### [TASKS]
[a] Check these statements against the forum thread on large documents, replying yes or no to each and quoting the exact words that decide it: (i) TXT files of 1GB and 2GB were tried; (ii) by default, every character is extracted; (iii) the lines in the text file differ from one another.
[b] List every file type that the forum thread on large documents names in capital letters.

### [SUPPLIED TEXT]
====

Default value http.content_content_length does not restricts ingestion of large documents

I am using FSCrawler to perform rich documents (PDF/PPT/DOCX etc.) ingestion into ElasticSearch and while doing some validation to check how much big file i can ingest, i tried ingesting a TXT file of 1GB and 2GB as well and to my surprise, ingestion went fine even though ElasticSearch configuration parameter HTTP.content_max_length was set to 100MB. Doesn't this parameter restricts the size of content being ingested into ElasticSearch?

Appreciate if anyone can provide their inputs on this.

Thanks
Sachin

How big looks the json document generated by FSCrawler?
By default it extracts not all characters but 10000 (IIRC).

I am extracting 100% document - have indexed_chars value set to 100%

When you do a GET for this document, is it sending you back a json of 1gb size?

when i fetch the document, it shows me the content but i think it may not be complete document because i see some text is cut out towards the end.

Since all lines in this text file are same (because content was created through a batch program), it is hard to identify how much content is cut out

FYI - this text file was created using below command for testing:

echo "This is just a sample line appended to create a big file.. " > dummy1G.txt
for /L %i in (1,1,10) do type dummy.txt >> dummy1G.txt

But is the json you are getting back is a valid json? I guess it is.

====

### [PROVIDED DATA]

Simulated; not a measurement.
{"formula": "CdGaSbSe", "space_group": "R3m", "property": "point defect", "of": {"defect": "Sb vacancy"}, "method": {"name": "DD-RSH-CAM supercell at one k-point, with the atoms held where r²SCAN+rVV10 left them after a search in PBEsol, and corrected for its size", "program": "VASP 6.6.1, with our DFT code for the band gap and the permittivities, and pydefect 0.10.1 for the correction", "known_error": "Seven anion vacancies' levels were 0.2 eV from measured ones on average."}, "notes": ["Charges from +3 to −3 were calculated, in a supercell of 48 atoms whose images lie 11.4 Å apart. There, at one mean-value k-point, away from Γ, VASP relaxed 19 defect structures with PBEsol, and then, with r²SCAN+rVV10, the best at each charge that the defect held. A relaxation stops, often at its first step in the second functional, once it is predicted to gain under 4 meV more in the first or 8 meV in the second, and that gain is counted. One that runs out of steps may have up to 50 meV left. The size correction (after Kumagai and Oba) uses a static permittivity of 12.5 to 12.9 by axis.", "VASP then ran DD-RSH-CAM on seven of the defect's structures and on the perfect cell, with the atoms held. Those are the states that were stable in r²SCAN or might become so, and the hybrid hasn't tested any other charge. The valence-band top is the perfect cell's highest level, moved by r²SCAN's step from its k-point to the true top, and the gap of 1.1 eV is DD-RSH-CAM's by our DFT code. These values leave out spin–orbit coupling, which narrows the ground state's gap by 0.20 eV. DD-RSH-CAM's share of exact exchange falls from 100% at short range to 10% at long range, which is the inverse of the crystal's electronic permittivity, and is half way between at 0.4 Å.", "The remaining notes are on the crystal's structure and ground state.", "Without spin–orbit coupling, a narrow gap in r²SCAN+rVV10 of a compound of Sb, Te, Hg or Tl can be too wide as well as too narrow.", "With spin–orbit coupling a gap in r²SCAN+rVV10 is usually too narrow, so it needn't be nearer the real one than the gap without."], "caution": "Some of these results are doubtful; see the notes after them.", "values": {"host_band_gap_eV": 1.14, "stable_charges": [3, 1, -1, -3], "further_charges_may_be_stable": true, "transition_levels": [{"charges": "+3/+1", "above_valence_band_eV": 0.36, "below_conduction_band_eV": 0.78}, {"charges": "+1/-1", "above_valence_band_eV": 0.68, "below_conduction_band_eV": 0.45}, {"charges": "-1/-3", "above_valence_band_eV": 1.13, "below_conduction_band_eV": 0.01}]}, "structure": {"cell": {"a": 4.305, "c": 21.238}, "sites": [["Cd", "3a", 0, 0, 0], ["Ga", "3a", 0, 0, 0.4956], ["Sb", "3a", 0, 0, 0.8692], ["Se", "3a", 0, 0, 0.3799]], "relaxed_in": "r²SCAN+rVV10", "starting_structure": "a guess, made by putting other elements into a structure that a learned potential had relaxed, and scaling its cell"}, "ground_state": {"method": "r²SCAN+rVV10", "program": "our DFT code", "energy_above_hull_meV_per_atom": 13, "magnetic_order": "none"}, "notes_on_the_results": {"notes": ["As the Fermi level rises through the gap, the defect's charge goes from +3 to +1, then −1, then −3. (+3/+1) lies 0.36 eV above the valence-band top and 0.78 eV below the conduction-band bottom. It takes more than one electron at once (negative U), and there the charge +2 lies 0.26 eV higher. (+1/−1) lies 0.68 eV above the valence-band top and 0.45 eV below the conduction-band bottom. It takes more than one electron at once (negative U), and there the charge 0 lies 0.18 eV higher. (−1/−3) lies 1.13 eV above the valence-band top and 0.01 eV below the conduction-band bottom. It takes more than one electron at once (negative U), and there the charge −2 lies 0.24 eV higher.", "Counting from the valence-band top, the study from r²SCAN+rVV10's energies, in HSE06's gap of 1.0 eV, has (+1/−1) at 0.31 eV; (−1/−3) at 0.74 eV. That puts (+1/−1) 0.66 eV and (−1/−3) 0.23 eV below HSE06's conduction-band bottom.", "At a charge of +3, its 3 nearest Ga (at first 2.63 Å away) move about 0.55 Å outwards, and its nearest Cd (at first 2.78 Å away) moves about 0.75 Å outwards. At a charge of +1, its 3 nearest Ga (at first 2.63 Å away) move by up to 0.6 Å outwards and 0.5 Å inwards, and its nearest Cd (at first 2.78 Å away) moves about 0.75 Å outwards. At a charge of −1, one Ga atom nearby moves 1.3 Å towards the site, and then has 1 Se at 2.57 Å, 2 Ga at 2.71 Å and 2 Sb at 3.00 to 3.03 Å. At a charge of −3, one Ga atom nearby moves 2.7 Å, into the empty site, and then has 2 Ga at 2.44 Å and 1 Cd at 2.57 Å.", "That near the conduction-band bottom, and at so high a charge, (−1/−3) may not lie in the gap at all, given the error of the correction for the cell's size.", "At a charge of −3 it has in effect become Ga on Sb's site beside a vacancy of Ga. No barrier to that change was calculated, so a plain vacancy may persist, with other levels. Only the nearest neighbours are listed, so longer bonds may be left out.", "The study in r²SCAN has these doubts, which the hybrid hasn't tested. With the Fermi level at the valence-band top, Se on Sb's site and a distant vacancy of Se together cost 0.9 eV less, so there this vacancy may turn into such a pair."]}, "run_times": {"this_property": ["Our DFT code, r²SCAN DFPT permittivity and Born charges with their ground state (4 atoms, 392 k-points, further k-points of its own for the field's response): 45 s on 16 vCPUs (AMD EPYC).", "Our DFT code, RPA@r²SCAN dielectric matrix at one q-point with its ground state (4 atoms, 4 k-points, 1,020 empty bands, 150 eV screening cutoff): 5 s on 16 vCPUs (AMD EPYC).", "Our DFT code, DD-RSH-CAM single point (4 atoms, 196 k-points): 53 s on 16 vCPUs (AMD EPYC).", "Our DFT code, DD-RSH-CAM's screened stand-in single point with band energies (4 atoms, 196 k-points, bands at 3 k-points): 56 s on 16 vCPUs (AMD EPYC).", "Our DFT code, r²SCAN single point, 2 runs (4 atoms): 6 s (108 k-points) and 8 s (392 k-points) on 4 vCPUs (AMD EPYC).", "Our DFT code, r²SCAN single point with band energies, 4 runs (4 atoms, 196 k-points): from 7 s (bands at 21 k-points) to 24 s (bands at 150 k-points) on 4 vCPUs (AMD EPYC), summing to 47 s.", "Our DFT code, HSE06 single point with band energies (4 atoms, 196 k-points, bands at 3 k-points): 65 s on 16 vCPUs (AMD EPYC).", "Our DFT code, r²SCAN single point with band energies (4 atoms, 196 k-points, bands at 4 k-points): 8 s on 4 vCPUs (AMD EPYC).", "Our DFT code, r²SCAN DFPT Γ-point phonons, permittivity and Born charges with their ground state (4 atoms, 392 k-points, further k-points of its own for the field's response): 49 s on 16 vCPUs (AMD EPYC).", "pydefect, finite-size charge corrections, 28 runs: 2 to 3 s each on 4 vCPUs, summing to 67 s.", "Its runs, timed or not, include those on the perfect crystal, and the semilocal search for the defect's structures."]}}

====

### [SOLUTIONS TO THE EXERCISE]
[a]
(i) Yes: "i tried ingesting a TXT file of 1GB and 2GB as well"
(ii) No: "By default it extracts not all characters but 10000 (IIRC)."
(iii) No: "all lines in this text file are same"

[b] PDF, PPT, DOCX, TXT